Follow Up – Tracking the Fitbit Tracker2 min read
I saw that the New York Times had an article on the Fitbit Tracker last week and wanted to post a short follow up for our readers.
We first mentioned that the Fitbit Tracker was shipping back in September. We were impressed by the device’s size, features and price (not to mention that is has no monthly fee after the purchase, unlike many of its competitors).
Unfortunately, we discovered late in October that their planned shipping date had slipped from the end of October to the end of January. We also lamented back then that their initial openness with the development and production of the tracker had disappeared. There have been no updates to their blog since September, and the last posted comment was in late October.
The NYT article, however, was confusing at best on this issue. It seems that the company may be communicating with some of their pre-order customers directly, but one of these potential consumers stated that he hadn’t “heard anything yet” while maintaining “They’ve been really open and transparent about where they are in the process, and that’s made it easier to tolerate the wait.” I’m hoping that the Fitbit is fit for prime time delivery soon and that it works as advertised.

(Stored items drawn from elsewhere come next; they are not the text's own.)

First-principles data

With LDA, we obtain for the anatase phase of TiO2 ((001) thin film commensurately strained to SrVO3, film space group I41/amd) (remark: not checked against measurements) a strain energy E_strain relative to the zero-stress cell of 5.2 meV per formula unit, a mean in-plane stress (positive for tension) of 2.8 GPa and a biaxial epitaxial strain η (negative = compressive, positive = tensile) of 0.91 %.
Calculations on Bi/Co(0001) (single adatom) with RPBE yield a distance to the closest Co atom at the energetically most favorable site of 2.64 angstrom, a vertical distance above the outermost atom of the clean surface, at the minimum-energy site of 2.20 angstrom, a Bader charge at the lowest-energy site of 0.16 e, an adatom spin moment magnitude (Hirshfeld) at the preferred adsorption site of 0.15 μB and an E_hcp − E_fcc of -0.001 eV.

Computed values

According to PBEsol, Co15Al4 [No. 123] (-3% biaxial strain in the (001) plane, other dimensions held) (remark: doubtful) has an energy relative to the unstrained cell of 28.22 meV/atom.
According to PBE, In2NAs [P3m1] (-0.75% biaxial strain in the (0001) plane) has a density of states within about 0.4 eV of the Fermi level of 0.160 states/eV per atom, an energy relative to the unstrained cell of 1.043 meV/atom and a mean in-plane stress, positive in tension of -0.873 GPa.
At the vdW-DF2 level, YScN2 [No. 123] shows a calculated smallest direct gap of 0.259 eV.
Measurements on Li (Im-3m) find a plasma energy of 6.4 eV (Drude fit to optical data) and a plasma energy of 6.4 eV (by fitting optical data). According to PBEsol, hcp lithium [No. 194] has a density of states within about 0.2 eV of the Fermi level of 0.488 states/eV per atom, a mean Fermi velocity of 7.674 10⁵ m/s, a Drude plasma energy (mean over directions) of 6.589 eV, a Drude plasma energy (in the basal plane) of 6.586 eV, a Drude plasma energy (along c) of 6.595 eV and a resistivity times mean free path, ρλ (mean over directions) of 9.425 10⁻¹⁶ Ω m².
According to r2SCAN, Ba3NiV2O9 [No. 194] has a net magnetic moment of 0.13 μB/atom.
At the PBEsol level, CoPtCu6 [No. 187] shows a formation energy of 0.05 eV/atom.
At the PBEsol level, V2CN [No. 123] (at 8 GPa) shows a lattice constant a of 2.874 Å, a lattice constant c of 4.066 Å, a density of 6.321 g/cm³, a mean distance to the nearest neighbour of 2.033 Å and a mean distance from the V site to its 6 nearest neighbours of 2.033 Å.
At the r2SCAN level, LiV2O5 [No. 31] shows a largest spin moment on one atom of 0.930 μB.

As for consumer interest, there are eleven on sale at eBay today, with two featuring “Buy It Now” prices of around $250. That is quite a bit more than the $99 price for someone with patience, but it speaks to the interest that people have in this device. eBay lists twenty (20) having been sold for prices between $162.50 and $405. Perhaps some of these are destined to sit under the trees of some lucky recipients.
On a bit of related news, I learned recently about Zeo, a “Personal Sleep Coach”, that made its debut back in June. This seems to be much more comprehensive than the Fitbit in its sleep monitoring functionality but comes at a much steeper price – either $249 plus $7.95/month (or $79.95/year) for access to guided coaching or $349 with lifetime access built-in. The $349 price makes sense if you plan to use this for a while, and if you think the company has staying power.